Years later, when I was producing deeply bitten images, this led to inventing a technique of ink application, I called “the rubs”.  This consisted of inking the plate with extended colour, wiping it clean and then rubbing two or three of the primary colours one after another gently on the surface of the plate.  This method was particularly successful when my work became highly textured.

The incorporation of rich textures and metallic elements such as silver and gold leaf adds a distinctive layer of complexity to your pieces. Can you delve into your creative process for integrating these materials, discussing both the technical aspects and the conceptual significance they bring to your work?

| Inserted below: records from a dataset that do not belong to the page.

Computed values

PBE+D3(BJ) predicts that ReSSe in R3m, no. 160 has a density of 9.104 g/cm^3, a mean NN distance of 2.438 Å, a lattice constant a of 3.131 Å, a unit cell dimension c of 19.16 Å and an average distance from the Re site to its 6 nearest neighbors of 2.474 Å. DFT (PBEsol) gives TiSiO4 in Cmmm, no. 65 (-1.5% biaxial strain in the (010) plane) (remark: doubtful) a static relative permittivity of 45.3. In the lab, Ti0.5Si0.5O2 (alloy) shows a static permittivity of 23 (sol-gel film calcined at 600 C, 0.5 kHz to 13 MHz, approximate). WC gives Al3Cu2 in P-3m1, no. 164 (remark: doubtful: it includes the strain energy of another functional's geometry) a ΔEf of -0.18 eV per atom. DFT (PBE) gives MnFe3 in P-6m2, no. 187 an atomic volume of 10.3 Å^3/atom.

Within transition-state theory on rev-vdW-DF2//r2SCAN+rVV10, tricarbonyl(trimethylenemethane)ruthenium adsorbed on a full inhibitor layer of bis(dimethylamino)dimethylsilane (bound by SiMe2(NMe2)2 → SiC6H17N2* + ½ H2; 0.7 per nm²) on bare cobalt(0001) (in-plane cell area 1.47 nm², pressure of the gas 10 Pa) (remark: not checked against measurements; with estimated vibrations) is found to have a log10 of the equilibrium site occupancy (fraction of sites) by the intact molecule at 250 °C, neglecting reactions of 0.0.
the reaction Ni(acac)2* → Ni(acac)* + acac* on Ni/Si-terminated NiSi(111) (acac: acetylacetonate) was studied in RPBE//rev-vdW-DF2 (remark: this method puts whole depositions too far uphill; an adsorbed state has a lower form, perhaps behind a barrier), where its surface reaction energy ΔE, each adsorbate in its own cell equals -2.45 eV.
Crystal, Symmetry, System, Theory, Result
SnBi2Se2Te2, "R3m, no. 160", "freestanding sheet, layer number N = 1", rev-vdW-DF2, mean nearest-neighbor separation 2.967 Å; vertical height h between the lowest and highest atoms 11.21 Å; lattice constant a 4.262 Å
(110)-oriented Ir4ZnAlB4 surface, "C2/m, no. 12", slab thickness = 8.5 Å, GGA-PBE, vacuum work function 4.3 eV
TaNbGa6, C2/m, -, PET-MAD-S 1.6 (machine-learned potential), Voigt–Reuss–Hill shear modulus 72.42 GPa; Young's modulus E in the Hill approximation 178.9 GPa
CdCaAsCl, "P-6m2, no. 187", -, GGA-PBE, atomic volume 29 Å³/atom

DFT results

Q: What does HSE06@PBE give for a sheet of MoSe2 (+1% biaxial strain in its plane)?
A: The calculated band gap E_g is 1.8 eV.

Task: estimate the PBE result for LiAgSn2 in P-3m1, trigonal.
Answer: average volume per atom 23 Å^3/atom

Q: What does SevenNet-l3i5 (machine-learned potential) give for WFe2B3 in C2/m, monoclinic?
A: The average volume per atom is 9 Å^3/atom.

Task: estimate the LDA result for SiC in P6_3/mmc, hexagonal.
Answer: density of electronic states g(E) within roughly 0.2 eV on either side of the Fermi level 0.125 states/eV per atom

(110)-oriented germanium surface [I4/mmm, No. 139], H-terminated 12.2 Å slab; PBE; ionisation energy: 4.38 eV
In7PAs6 [R3, No. 146], Zn incorporated on the In sublattice (site 1 of 3), substitution level 1/14; SevenNet-0 (machine-learned potential); substitution energy E_sub: -0.15 eV
InGaScAlO6 [R3, No. 146]; SevenNet-l3i5 (machine-learned potential); elastic Debye temperature θD: 587.5 K
(110)-oriented sodium thallide surface [Pm-3m, No. 221], film thickness 16.3 Å; PBE+D3(BJ); DOS within ~0.2 eV of EF: 0.537 states/eV per atom
Bi2SbAs3Se2Te7, sheet; PET-OMat-S (machine-learned potential); mixing enthalpy ΔH_mix with respect to Bi2Sb4Se2Te7 and Bi2As4Se2Te7 in the same 2D structure: -4.237 meV atom⁻¹
PbMgO2 [P4/nmm, No. 129]; HSE06; calculated band gap: 2.84 eV
W2MoGeSi5 [Fmm2], (010) surface, 6.8 Å film; LDA; DOS within ~0.2 eV of EF: 0.723 states/eV per atom
IrCoNiSi6 [P3m1], (11-20) surface, 5.8 Å film; PBEsol; surface formation energy: 1.68 J/m²
silica [Pna21, No. 33]; non-SCC DFTB (tight binding); volume per atom: 13.9 Å³ per atom; vs lab value: SiO2 (P3221): volume = 12.56 Å³/atom (diffraction)
CsGaS2-mC16; PET-OMat-S (machine-learned potential); formation energy: -1.07 eV atom⁻¹
(11-20)-oriented sodium bismuth fluoride surface [R-3m, No. 166], film thickness 4.0 Å; r2SCAN; calculated direct gap Eg,dir: 5.075 eV
Au4Ag [C2/m, No. 12]; PBEsol; DOS within ~0.2 eV of EF: 0.276 states/eV per atom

How do these elements enhance the visual and tactile experience of your art?

When I first produced images with silver and gold leaf, I wanted to use the torn edges to add to the dynamics of the piece.  I would ink up the plate with “the rubs”, tearing the leaf roughly to add another dimension.  Then after I pasted the back of the leaf, with luck it would stick when printed.  Now with my unique pieces, I am taking this process a step further, by developing the textures in the prints by hand-colouring and rubbing with various materials.  Most recently I am interested in producing delicate pearl-like images, and complex patterns of texture.  I also find I can kill the texture when painting with opaque paint, re-inventing the basic shapes, and completely changing the composition.

With a personal history that spans the diverse landscapes and cultural contexts of New Zealand and the UK, how do these varied environments intersect and influence your artistic expression? Are there particular memories, scenes, or cultural elements from these places that have left a lasting imprint on your work, and how do you reconcile or juxtapose these influences in your compositions?

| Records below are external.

DFT results

compound  space group  system  functional  remark  result
orthorhombic ordered AlP₀.₆Sb₀.₄  No. 44  -  PET-OMAD-S (machine-learned potential)  without LO-TO splitting  highest zone-center phonon frequency 421 cm⁻¹
hcp Ru  No. 194  substitutional iron dopant, 1 in 36  DFT (r2SCAN)  -  substitution energy 0.4 eV
CaMgSbI  R-3m  sheet, 2 layers  HSE12+SOC  -  mean electron effective mass 0.25 electron masses
monoclinic Ir₂SbAsS₂  No. 4  -  PET-OMat-S (machine-learned potential)  -  transverse speed of sound in a polycrystal 2.969 km/s; elastic Debye temperature 375.1 K
WMoGe4  Cmmm  (010) surface, 16.4 Å film  hybrid DFT (HSE06)  -  density of states within about 0.2 eV of the Fermi level 0.256 states/eV per atom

I am currently living in the countryside, in an ancient Oast house near Rye, so the last 20 years I have been living in the countryside with over an acre of land, and great studio.  My husband died recently leaving a wonderful garden full of New Zealand and Australian trees.  I am now 80 and not able to use my trusty big press now, so collage and re-invention of my huge bank of collage materials suits me well. I have taken up gardening, and have a great assistant Nicola, so I am interacting with the landscape and enjoying planting flowers and vegetables too.  New Zealand and Spain are in the past, wonderful experiences but I have moved on.  I miss my print-making, and my world is smaller now, but my Art is still of great importance. to me.

As an established artist with a rich and varied portfolio, how do you strike a balance between maintaining your distinctive artistic style and experimenting with new techniques and ideas? What internal or external factors drive your continuous evolution as an artist, and how do you ensure that your work remains both innovative and true to your artistic vision?

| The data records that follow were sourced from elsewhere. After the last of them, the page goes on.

Simulation summary

RbNi2S3 (#166)
functional: r2SCAN+SOC
valence-band spin splitting: 0.00 meV
valence-band spin-splitting coefficient α: 0.00 eV Å
conduction-band spin splitting: 0.00 meV
spin-splitting coefficient α for conduction electrons: 0.00 eV Å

Compound  Symmetry  Case  Functional  Minimum optical phonon frequency ω_min at the Γ point (imaginary modes negative) [cm-1]
PbO (lead oxide)  P4/nmm  lattice parameters set to SnO values  PBE+D3(BJ)  94.47
PdNiCo2Sn4  P-3m1  -  SevenNet-l3i5 (machine-learned potential)  69.59
ordered GaTe0.5Se0.5  -  2D sheet, strained +3% along both in-plane axes  r2SCAN  51.48
NiCu2Zn  P4/mmm  +3% uniaxial strain along [001]  PET-OMAD-S (machine-learned potential)  157.6
BaSnNCl  R3m  -  PET-MAD-S 1.6 (machine-learned potential)  55.59
BiZrCaKO6  F-43m  -  PBEsol  -194.2
ordered Cd0.5Zn0.5O  P-4m2  -  WC  85.75
Al3P2As  P3m1  -  PBEsol+D3(BJ)  72.12
SnGe2S3  P3m1  -  LDA  60.13
NiZnSb (nickel zinc antimonide)  F-43m  -  PET-OMat-S (machine-learned potential)  139.9
Ga2AlN3 (gallium aluminum nitride)  I-4m2  -  PBEsol  172.4
CdSnSSe  R3m  -  MACE-MPA-0 (machine-learned potential)  62.81
CoNi2Pd  I-4m2  -  PET-OMat-S (machine-learned potential)  156.0
InAlAsSb  P3m1  -  LDA  38.15
ZrMoN2  P-6m2  -  PET-OMAD-S (machine-learned potential)  176.9
BN  Fmm2  uniaxial [001] strain of -3%  GFN1-xTB (tight binding)  621.0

I have always been an experimenter and to be honest I can’t work without trying to break new ground. The purist printmakers see me as a bit of a rogue and I break the rules all the time.  However, strangely, I have re-printed some of my coloured early works in black and white, which I now prefer!  My biggest print, Sheets, an image gathered on holiday in Corfu, of crisp white sheets drying in in an olive grove, was reprinted in black and white recently

Your ongoing fascination with weather patterns, erosion, and natural textures suggests a profound connection with the natural world. How do you stay inspired and attuned to these natural phenomena in your daily life and artistic practice? Moreover, in what ways do you hope your art will inspire others to cultivate a deeper connection with and appreciation for the natural environment?

Luckily my inspiration in the natural world is still as strong.  Where I live, I am surrounded with wildlife: birds, rabbits, fish, foxes, and my two beautiful cats.  I have a fabulous view from my house, wonderful inspiring plants in my garden: a huge flowering cherry tree, exploding into flower in the spring, a Wollemi Pine, and a Punga tree fern in my garden, along with a cloudscape every morning!